§ **Activities**
1. Using the text on AI and the shorter working week, give brief answers to these questions.
(a) Which kinds of tasks are described as far less likely to benefit from time-saving AI tools?
(b) According to studies of past productivity waves, what often absorbs efficiency gains?
(c) In what kind of environment would managers need to be trained to lead?
2. In one to three sentences, explain how the benefits of automation could widen existing inequalities, according to the text on AI and the shorter working week.
3. List the four things that, according to the text on AI and the shorter working week, "would all need to be reconsidered" when a compressed working week is implemented.
======== Text excerpt
But the figures don’t come close to allowing a full day, let alone two days, to be removed from the working week. In many roles, particularly frontline and service-based jobs, the scope for automation is limited. Tasks involving care, judgment, manual labour or human interaction are far less likely to benefit from time-saving AI tools.

From time saved to time off is not automatic

Even in highly automated sectors, there is no guarantee that time saved will be translated into time off. Studies of past productivity waves suggest that efficiency gains are often absorbed by rising workloads, not reduced hours. Without structural changes to job design, performance targets and organisational culture, AI may simply intensify work, compressing more into each day rather than reducing the number of days worked.

Work intensification is already a recognised risk in discussions around the four-day week. While many organisations in the UK pilot maintained productivity, some required staff to work at a faster pace or eliminate non-essential meetings and admin to fit their tasks into fewer days. Extending that model to three days would require much deeper redesign of work processes, job roles and expectations.

There is also the question of fairness. If time savings from AI are mostly available to desk-based professionals, while frontline workers continue on traditional schedules, the benefits of automation could widen existing inequalities. Any move toward shorter weeks would need to ensure that gains are shared across roles and pay grades, rather than reinforcing a two-tier workforce.

Practical barriers for employers

From an HR perspective, implementing a compressed working week presents numerous challenges. Pay, holiday entitlement, pension contributions and overtime would all need to be reconsidered. Legal requirements around working time, rest breaks and health and safety would also come into play, particularly for roles in regulated sectors.

Employers would need to invest in redesigning workflows, restructuring teams and training managers to lead in an outcome-focused environment, rather than one based on time spent at a desk. Communication and change management would be essential to ensure staff feel supported and that workloads remain sustainable.
================
======== Information shown
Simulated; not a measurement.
{"formula": "V3O5F", "space_group": "Pmn2_1", "property": "dielectric response", "method": {"name": "r²SCAN+U (U = 1 eV on V) finite displacements for the vibrations and the Born charges, by forces and Berry phases, and HSE06 perturbation theory for the electronic permittivity, at 0 K, in its magnetic order", "program": "dft", "known_error": "In our tests of this method on magnetic insulators in which HSE06 gave a value, most of them with a U, the electronic permittivity was typically 5% from the measured one (12 crystals, whose mean errors reached 10%), and the static one typically 7% (15, many measured at room temperature, whose mean errors reached 21%)."}, "notes": ["Perturbation theory here doesn't take r²SCAN with spin, so the electronic permittivity is HSE06's, on the same structure.", "The indices and the reflectance, at normal incidence, hold well below the gap and above the vibrations, and the polarisability is by Clausius and Mossotti's relation. A single permittivity is a mean over directions, and the single index and the reflectance follow from the mean electronic permittivity. The principal indices are listed lowest first, and the birefringence is their spread.", "Tensors have x along a and y in the plane of a and b, and a Born tensor is that of the atom at its site's listed position, with a row for each direction of the field. An element's sites are numbered in the structure's order.", "The listed frequencies are harmonic, at Γ and transverse, with each degenerate set given once. Stability away from Γ wasn't calculated.", "The static permittivity is for a cell that keeps its shape, so it leaves out any part from a piezoelectric strain.", "The remaining notes are on the crystal's structure and ground state.", "In our tests on oxides, the gap in r²SCAN with a U missed measured ones by 0.5 eV on average, and was about as often too wide as too narrow.", "r²SCAN+U can choose the wrong magnetic order, or give one to a crystal that really has none."], "caution": "Some of these results are doubtful; see the notes after them.", "structure": {"cell": {"a": 2.986, "b": 4.541, "c": 13.613}, "sites": [["V", "2a", 0, 0.2031, 0], ["V", "2a", 0, 0.2118, 0.3139], ["V", "2a", 0, 0.2915, 0.6569], ["O", "2a", 0, 0.5162, 0.2242], ["O", "2a", 0, 0.5741, 0.5506], ["O", "2a", 0, 0.9275, 0.0883], ["O", "2a", 0, 0.9543, 0.4208], ["O", "2a", 0, 0.9727, 0.7559], ["F", "2a", 0, 0.5593, 0.8863]], "relaxed_in": "r²SCAN+U (U = 1 eV on V)", "starting_structure": "a calculated one from the Materials Project"}, "values": {"static_permittivity": 23.0, "electronic_permittivity": 6.71, "ionic_permittivity": 16.3, "refractive_index": 2.59, "principal_refractive_indices": [2.526, 2.561, 2.684], "birefringence": 0.159, "reflectance_below_the_gap": 0.196, "electronic_polarisability_Å3_per_formula_unit": 14.4, "static_permittivity_tensor": [[22.8, 0, 0], [0, 21.0, 0], [0, 0, 25.3]], "electronic_permittivity_tensor": [[6.38, 0, 0], [0, 6.56, 0], [0, 0, 7.21]], "born_charges_e": [{"site": "V1", "mean": 4.92, "tensor": [[5.36, 0, 0], [0, 4.12, -0.76], [0, 0.66, 5.29]]}, {"site": "V2", "mean": 5.0, "tensor": [[5.14, 0, 0], [0, 3.76, 1.03], [0, -2.86, 6.09]]}, {"site": "V3", "mean": 3.37, "tensor": [[2.59, 0, 0], [0, 4.89, -3.1], [0, -0.12, 2.63]]}, {"site": "O1", "mean": -1.51, "tensor": [[-2.0, 0, 0], [0, -1.55, -0.37], [0, 0.98, -0.97]]}, {"site": "O2", "mean": -2.35, "tensor": [[-2.37, 0, 0], [0, -2.7, 1.85], [0, 1.12, -1.99]]}, {"site": "O3", "mean": -2.14, "tensor": [[-1.67, 0, 0], [0, -2.52, 1.08], [0, 1.52, -2.23]]}, {"site": "O4", "mean": -3.14, "tensor": [[-2.63, 0, 0], [0, -1.37, 0.55], [0, 3.86, -5.42]]}, {"site": "O5", "mean": -2.43, "tensor": [[-2.75, 0, 0], [0, -2.87, 2.36], [0, 0.34, -1.67]]}, {"site": "F", "mean": -1.72, "tensor": [[-1.67, 0, 0], [0, -1.78, 1.31], [0, 0.79, -1.73]]}], "infrared_active_frequencies_cm-1": [115, 142, 144, 148, 154, 173, 186, 197, 211, 258, 266, 283, 299, 307, 308, 335, 341, 353, 368, 371, 388, 391, 400, 400, 411, 424, 425, 425, 444, 449, 489, 516, 539, 552, 557, 566, 599, 657, 678, 717, 754, 758], "permittivity_that_each_adds": [0.02, 1.11, 0.01, 0.01, 0.05, 0.32, 0.16, 0.56, 0.05, 2.39, 2.41, 0.26, 0.02, 0.15, 2.43, 0.03, 0.02, 0.01, 0.01, 0.58, 0.81, 0.28, 0.09, 0.41, 0.17, 0.0, 0.02, 0.12, 0.24, 0.02, 0.13, 1.1, 0.31, 0.32, 0.17, 0.5, 0.58, 0.28, 0.1, 0.03, 0.0, 0.02], "other_optical_frequencies_cm-1": [98, 113, 196, 304, 390, 403, 420, 492, 551], "highest_polar_longitudinal_frequency_cm-1": 827}, "ground_state": {"method": "r²SCAN+U", "program": "dft", "energy_above_hull_meV_per_atom": 0, "magnetic_order": "ferromagnetic"}, "notes_on_the_results": {"notes": ["Those differ slightly, which adds to the error of any difference between the runs, and can by itself fail a check.", "Of the 16.3 that the ions add to the mean permittivity, 2.43 comes from the vibration at 308 cm⁻¹ (kinetic energy 61% F, 22% V and 17% O), 2.41 from that at 266 cm⁻¹ (49% O, 35% V and 16% F) and 2.39 from that at 258 cm⁻¹ (39% O, 34% V and 27% F). The lowest vibration that adds 0.1 or more is at 142 cm⁻¹ (81% V and 17% O), and adds 1.11. The polar vibrations' mean frequency, weighted by what each adds and taken over inverse squares, is 272 cm⁻¹.", "The lowest optical vibration's kinetic energy is 75% V and 16% O, and the highest one's 93% O.", "Where the gap without exact exchange is narrow or closed, as it is here, HSE06's electronic permittivity can be far off.", "For comparison, the crystal was relaxed again and calculated wholly in PBEsol, with a U of 2.4 eV on V. Its volume there is 0.4% smaller. Its gap on the k-mesh is then 0.40 eV. That gives a mean electronic permittivity of 11.90 and a static one of 27.5, with the lowest vibration at 95 cm⁻¹. That relaxation, and any run in PBEsol with phonons or Berry phases, count in this record's times, but not in its values."]}, "run_times": {"this_property": ["r²SCAN+U finite-difference Γ-point phonons with their ground state (18 atoms, 192 k-points, spin-polarised): 36 min on 16 vCPUs (Intel Xeon).", "r²SCAN+U single point with Berry-phase polarisation, 37 runs (18 atoms, 312 k-points, spin-polarised): 21 s to 2.9 min each on 16 vCPUs, summing to 51 min.", "HSE06 single point (18 atoms, 48 k-points, spin-polarised): 18 min on 16 vCPUs (AMD EPYC).", "HSE06 DFPT permittivity and Born charges with their ground state (18 atoms, 48 k-points, further k-points of its own for the field's response, spin-polarised): 9.3 min on 32 vCPUs (Intel Xeon).", "PBEsol+U single point, 5 runs (18 atoms, spin-polarised): from 17 s (24 k-points, light settings) to 94 s (192 k-points) on 4 vCPUs (Intel Xeon), summing to 3.1 min.", "PBEsol+U search for the lowest filling of the orbitals, 2 runs (18 atoms, 18 k-points, spin-polarised, light settings): 31 s to 1.9 min each on 4 vCPUs (Intel Xeon).", "PBEsol+U single point, 4 runs (18 atoms, spin-polarised): from 24 s (24 k-points, light settings) to 90 s (48 k-points) on 4 vCPUs (Intel Xeon), summing to 3.7 min.", "PBEsol+U relaxation (18 atoms, 120 k-points, spin-polarised, 6 steps): 36 s on 16 vCPUs (Intel Xeon).", "PBEsol+U single point with band energies, 2 runs (18 atoms, 192 k-points, spin-polarised): 22 s (bands at 29 k-points) and 51 s (bands at 152 k-points) on 16 vCPUs (Intel Xeon).", "PBEsol+U single point with band energies (18 atoms, 192 k-points, bands at 15 k-points, spin-polarised): 70 s on 4 vCPUs (Intel Xeon).", "PBEsol+U DFPT Γ-point phonons, permittivity and Born charges with their ground state (18 atoms, 192 k-points, further k-points of its own for the field's response, spin-polarised): 4.5 min on 16 vCPUs (Intel Xeon).", "Together these used 35 vCPU-hours."]}}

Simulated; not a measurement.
{"material": "amorphous Si₅₆Al₄₄ oxide", "family": "silicate, aluminate and oxynitride glasses", "design": {"Al": 44, "Mg": 0, "Sr": 0, "La": 0, "Y": 0, "Sc": 0, "Ta": 0, "Ti": 0, "nitrogen": 0}, "nominal_atomic_percent": {"Si": 20.14, "Al": 15.83, "O": 64.03}, "method": "One small cell of this glass, which a learned potential quenched from the melt. r²SCAN in the DFT code relaxed the atoms without spin, in a cell whose volume the potential had set, and HSE06 was run on the result. A gap lies between a cell's highest filled and lowest empty levels at Γ, so tail and defect states count. The formation energy is from the elements' crystals and O₂ and N₂ molecules, with no correction. The quench is many orders of magnitude faster than any real melt's, and the glass has no hydrogen or pores, so a deposited film may be denser or lighter. This composition may crystallise or unmix when it is really melted.", "check_against_measurements": "None of these values has been checked against measurements.", "atoms_in_the_cell": {"Al": 12, "O": 50, "Si": 16}, "shows_crystalline_order": false, "formation_energy_ev_per_atom": -2.967, "r2scan_gap_ev": 4.686, "hse06_gap_ev": 5.797, "relaxation": {"converged": true, "steps": 6, "energy_change_ev": -0.075, "largest_force_left_ev_per_angstrom": 0.058}, "structure_from_the_learned_potential": {"cubic_cell_side_angstrom": 10.253, "positions_angstrom": {"Al": [[1.809, 4.365, 1.541], [3.493, 5.163, 3.699], [2.346, 1.756, 9.953], [3.59, 4.102, 6.592], [9.075, 9.079, 6.004], [0.832, 9.408, 1.04], [0.169, 4.195, 3.781], [4.402, 2.777, 1.697], [10.03, 8.266, 8.702], [7.305, 6.58, 0.067], [2.315, 8.291, 3.718], [6.37, 4.663, 2.072]], "O": [[7.083, 0.572, 0.406], [5.995, 6.143, 9.319], [7.61, 9.899, 6.258], [4.701, 1.307, 2.486], [1.028, 6.386, 8.365], [7.068, 2.066, 5.331], [1.131, 8.182, 10.0], [1.863, 3.86, 6.259], [1.226, 1.117, 6.148], [8.953, 6.781, 9.148], [5.162, 6.88, 6.912], [6.093, 3.041, 1.063], [2.81, 3.04, 0.902], [7.572, 1.527, 2.809], [1.917, 8.826, 5.302], [1.96, 4.279, 3.344], [3.494, 7.13, 9.037], [7.239, 4.009, 3.42], [5.918, 9.094, 2.608], [0.027, 4.238, 1.887], [0.293, 9.179, 7.216], [7.912, 5.052, 0.836], [6.29, 6.442, 1.888], [9.281, 9.677, 1.596], [9.993, 4.373, 9.593], [9.132, 9.592, 9.347], [3.526, 2.264, 6.879], [4.116, 4.79, 8.044], [2.02, 5.776, 0.575], [3.936, 1.303, 9.333], [1.455, 2.331, 8.538], [5.903, 7.121, 4.351], [9.661, 5.529, 4.57], [9.582, 9.606, 4.431], [7.161, 5.423, 5.829], [9.462, 2.816, 4.22], [2.987, 6.75, 3.607], [3.014, 9.996, 7.419], [8.641, 2.56, 0.647], [1.536, 0.589, 0.616], [5.337, 0.138, 4.776], [4.571, 4.363, 2.524], [8.207, 7.803, 3.092], [4.488, 4.963, 5.267], [0.78, 8.444, 2.615], [8.883, 7.393, 6.282], [5.582, 0.807, 7.254], [9.325, 4.976, 7.133], [3.369, 9.483, 3.097], [7.365, 8.233, 0.473]], "Si": [[9.857, 5.542, 8.513], [7.288, 1.908, 1.267], [8.762, 5.852, 5.854], [4.09, 0.945, 7.791], [5.73, 6.126, 5.595], [1.672, 9.819, 6.49], [8.122, 9.6, 0.323], [6.556, 7.656, 2.943], [4.807, 10.145, 3.239], [6.438, 0.645, 5.863], [1.773, 2.401, 6.977], [4.726, 6.238, 8.376], [2.045, 6.811, 9.631], [9.445, 8.838, 3.063], [7.868, 2.634, 4.011], [9.179, 4.058, 0.687]]}}, "structure_relaxed_by_dft": {"cubic_cell_side_angstrom": 10.253, "positions_angstrom": {"Al": [[1.839, 4.375, 1.543], [3.504, 5.155, 3.712], [2.329, 1.726, 9.962], [3.557, 4.09, 6.621], [9.037, 9.081, 5.981], [0.831, 9.395, 1.049], [0.172, 4.181, 3.782], [4.408, 2.769, 1.678], [10.045, 8.32, 8.716], [7.275, 6.598, 0.085], [2.333, 8.286, 3.723], [6.365, 4.669, 2.069]], "O": [[7.105, 0.594, 0.407], [6.014, 6.113, 9.296], [7.572, 9.898, 6.242], [4.729, 1.288, 2.438], [1.11, 6.322, 8.373], [7.046, 2.075, 5.319], [1.163, 8.188, 9.98], [1.822, 3.848, 6.279], [1.204, 1.126, 6.128], [9.013, 6.83, 9.113], [5.179, 6.855, 6.909], [6.102, 3.064, 1.056], [2.814, 3.041, 0.883], [7.558, 1.534, 2.816], [1.906, 8.828, 5.295], [1.975, 4.258, 3.352], [3.542, 7.167, 9.059], [7.241, 4.021, 3.407], [5.933, 9.08, 2.654], [0.055, 4.262, 1.88], [0.268, 9.181, 7.198], [7.931, 5.093, 0.843], [6.254, 6.456, 1.856], [9.275, 9.644, 1.607], [10.002, 4.4, 9.597], [9.178, 9.65, 9.378], [3.494, 2.266, 6.9], [4.062, 4.807, 8.07], [2.079, 5.809, 0.612], [3.919, 1.276, 9.343], [1.44, 2.293, 8.543], [5.893, 7.051, 4.335], [9.68, 5.529, 4.568], [9.548, 9.592, 4.409], [7.175, 5.381, 5.838], [9.441, 2.821, 4.219], [3.001, 6.74, 3.624], [2.984, 10.018, 7.414], [8.656, 2.595, 0.694], [1.516, 0.598, 0.675], [5.297, 0.157, 4.77], [4.564, 4.363, 2.516], [8.204, 7.75, 3.088], [4.476, 4.926, 5.286], [0.781, 8.415, 2.619], [8.832, 7.396, 6.237], [5.571, 0.818, 7.256], [9.363, 5.0, 7.13], [3.365, 9.479, 3.066], [7.353, 8.261, 0.423]], "Si": [[9.902, 5.572, 8.505], [7.293, 1.928, 1.275], [8.765, 5.844, 5.849], [4.078, 0.944, 7.795], [5.743, 6.082, 5.608], [1.655, 9.83, 6.472], [8.13, 9.615, 0.322], [6.553, 7.631, 2.952], [4.802, 10.142, 3.23], [6.409, 0.656, 5.853], [1.749, 2.388, 6.984], [4.733, 6.243, 8.374], [2.082, 6.809, 9.633], [9.441, 8.8, 3.06], [7.85, 2.641, 4.011], [9.19, 4.091, 0.696]]}}, "run_times": ["a learned potential's quench at 7 K/ps in LAMMPS, 4 melts to a run, 4 runs (403 atoms): 2,840 to 6,034 s each on 4 vCPUs (AMD EPYC).", "a learned potential's quench of 6 small cells in LAMMPS (78 atoms): 339 s on 4 vCPUs (AMD EPYC).", "r²SCAN relaxation, 6 runs (78 to 83 atoms): 28 to 76 s each on 16 vCPUs (Intel Xeon).", "r²SCAN single point, 6 runs (78 to 83 atoms): 7 to 27 s each on 16 vCPUs (Intel Xeon).", "HSE06 single point, 6 runs (78 to 83 atoms): 21 to 41 s each on 16 vCPUs (Intel Xeon)."]}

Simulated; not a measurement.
{"material": "amorphous La₈₁Si₁₉ oxide", "nominal_atomic_percent": {"La": 31.21, "O": 61.46, "Si": 7.32}, "how_its_cells_were_made": "The learned potential PET-MAD-S 1.6 cooled 6 melts of about 102 atoms (starting temperature 3700 to 3800 K) at 80 to 83 K/ps, with its pressure corrected to DFT's, to 45% of their starting temperature, and then to 300 K in a few ps. VASP, in r²SCAN+rVV10 without spin, then relaxed each glass's atoms and volume at 0 K. Springs kept the hot anions from pairing. So fast a quench leaves more disorder than a real glass has, and the composition may really crystallise or unmix.", "cell": "Number 4 of 6. One cell's values scatter about the glass's.", "atoms_in_the_cell": {"La": 32, "O": 64, "Si": 8}, "structure": {"method": "A learned potential's quench, last relaxed in r²SCAN+rVV10 by our DFT code.", "cubic_cell_side_angstrom": 11.82, "positions_angstrom": {"La": [[5.2, 7.56, 0.44], [8.44, 9.79, 1.37], [10.58, 2.83, 5.54], [1.54, 1.19, 7.4], [8.06, 5.19, 10.39], [1.19, 10.87, 4.11], [6.41, 1.1, 10.1], [10.71, 8.1, 10.34], [2.14, 7.08, 2.42], [10.13, 11.5, 9.83], [10.56, 5.9, 7.53], [3.23, 10.06, 9.82], [5.0, 6.67, 8.4], [9.52, 11.21, 5.64], [5.05, 5.5, 4.37], [4.24, 11.15, 1.8], [7.1, 8.65, 4.17], [1.69, 1.6, 0.34], [1.96, 5.12, 6.45], [4.56, 10.83, 6.05], [8.07, 8.72, 7.81], [8.38, 5.36, 2.21], [2.5, 2.3, 3.87], [0.88, 9.92, 0.66], [10.68, 8.02, 4.16], [9.92, 2.04, 1.5], [0.78, 8.89, 7.41], [7.08, 1.64, 4.61], [11.18, 2.99, 9.73], [4.59, 3.9, 1.2], [5.0, 3.1, 7.09], [2.18, 6.05, 10.53]], "O": [[2.8, 2.83, 6.21], [5.92, 1.87, 0.35], [11.18, 1.32, 11.37], [4.93, 8.27, 5.53], [2.82, 10.99, 7.67], [3.48, 1.76, 1.82], [9.11, 6.91, 9.16], [0.54, 2.95, 2.12], [5.59, 0.95, 6.34], [9.3, 3.99, 8.61], [5.88, 9.01, 8.93], [9.1, 9.98, 3.75], [6.86, 3.14, 8.72], [0.68, 4.28, 4.4], [10.31, 9.97, 11.79], [3.17, 4.48, 8.81], [8.83, 7.62, 2.59], [11.38, 9.87, 5.57], [8.96, 7.48, 5.92], [0.39, 6.87, 8.95], [0.58, 1.14, 5.24], [10.17, 9.55, 8.34], [5.91, 3.48, 4.93], [5.43, 10.7, 10.96], [7.53, 2.62, 2.33], [5.93, 5.92, 10.43], [10.17, 3.88, 3.22], [0.57, 7.19, 0.24], [0.13, 7.02, 6.04], [11.25, 1.0, 8.25], [6.14, 5.71, 1.79], [0.9, 9.63, 9.95], [6.15, 9.24, 2.17], [4.37, 5.29, 6.54], [3.67, 7.78, 10.24], [3.48, 4.32, 3.16], [0.16, 4.69, 11.39], [3.17, 8.94, 1.48], [7.25, 8.73, 11.26], [0.98, 11.77, 2.01], [4.27, 2.03, 9.28], [7.38, 10.16, 6.02], [11.74, 5.62, 2.14], [7.69, 10.78, 9.6], [2.48, 9.3, 5.42], [8.14, 0.5, 0.73], [3.48, 11.67, 4.12], [0.08, 3.9, 7.39], [9.04, 3.76, 0.25], [2.93, 7.54, 7.24], [3.12, 3.57, 11.25], [7.32, 6.16, 4.41], [2.91, 6.78, 4.66], [8.54, 2.07, 6.78], [6.27, 0.37, 2.61], [9.89, 6.34, 0.2], [9.12, 4.85, 5.85], [7.06, 6.27, 7.12], [9.45, 1.21, 4.24], [2.69, 11.37, 11.66], [3.38, 6.06, 0.77], [8.72, 1.6, 9.44], [1.68, 2.33, 9.57], [0.54, 8.84, 2.82]], "Si": [[8.06, 6.06, 5.85], [8.36, 2.68, 8.27], [11.41, 5.88, 0.5], [11.75, 4.18, 2.98], [6.57, 9.77, 10.23], [6.95, 1.34, 1.5], [3.12, 3.1, 9.7], [3.33, 7.96, 5.7]]}}, "density": {"method": "The volume that VASP's r²SCAN+rVV10 gave after the learned potential's quench.", "known_error": "It was 4% from the measured density (root mean square) in 45 oxide glasses and dense films.", "g_per_cm3": 5.72}, "thermal_conductivity": {"method": "Calculated by the harmonic theory of Allen and Feldman, in r²SCAN+rVV10 without spin, by our plane-wave PAW DFT code. That relaxed the cell's atoms again at its volume, to 0.003 eV/Å, and found its force constants by perturbation theory, at 500 eV and Γ. They were interpolated to 4×4×4 wavevectors, with the long-ranged forces of the Born charges. A mode's diffusivity sums its couplings to the others by the heat flux, and we gave that sum's delta function a Gaussian's standard deviation of 0.84 meV, which is four spacings of the lower half of the modes. The modes have Bose–Einstein statistics, and the structure is frozen at every temperature. Anharmonicity, the long free paths of sound waves, any electrons' heat and a film's interfaces are left out.", "known_error": "It usually reads low, and it failed its check on films. For about 55 bulk oxide glasses at room temperature, it gave a median 0.8 of the measured value, and 0.65 to 1.1 for eight in ten. About a quarter of those were measured as diffusivities, which we multiplied by our own heat capacities. For 19 oxide and nitride films the median was 0.8 too, but that range was 0.5 to 1.6, and it predicted the changes between one laboratory's films no better than assuming none. In–Zn and In–Ga–Zn oxides read 0.45 to 0.75, and no oxide of Hf or Zr could be checked. Other temperatures are nearly unchecked, and the cold values can be much lower still, as Si₃N₄'s was at 100 K.", "at_300_k_w_per_m_k": 0.684, "along_x_y_and_z_at_300_k_w_per_m_k": [0.663, 0.683, 0.704], "by_temperature_w_per_m_k": {"100 K": 0.402, "150 K": 0.522, "200 K": 0.6, "250 K": 0.65, "300 K": 0.684, "400 K": 0.724, "500 K": 0.746, "600 K": 0.759}}, "dielectric_response": {"method": "Perturbation theory in r²SCAN+rVV10 by our DFT code, on a shifted 2×2×2 mesh, with the ions' part from the harmonic modes at Γ. One soft mode can dominate that part in a cell.", "known_error": "These weren't themselves checked against measurements. In 356 oxide cells both constants were a median 2% above those of a method in VASP, whose static constant erred by about 25% against measured oxides. That one was 1.6 to 1.8 times too high for five of nine films with much La or Zr, and only 0.4 to 0.6 of the four highest measured constants, those of Nb₂O₅, SrTa₂O₆, LaLuO₃ and a bismuth borate.", "electronic_dielectric_constant": 3.92, "static_dielectric_constant": 20.8, "mean_born_charges_e": {"La": 4.04, "O": -2.41, "Si": 3.1}}, "run_times": ["r²SCAN+rVV10 relaxation, perturbation theory with a field and Allen–Feldman sums in our DFT code (104 atoms): 848 s on 16 vCPUs (AMD EPYC)."]}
================
§ **Answer section**
1.
(a) Tasks involving care, judgment, manual labor or human interaction.
(b) Rising workloads.
(c) An outcome-focused environment, rather than one based on time spent at a desk.

2. Inequalities could widen if the time savings from AI go mostly to desk-based professionals while frontline workers continue on traditional schedules.

3.
- Pay
- Holiday entitlement
- Pension contributions
- Overtime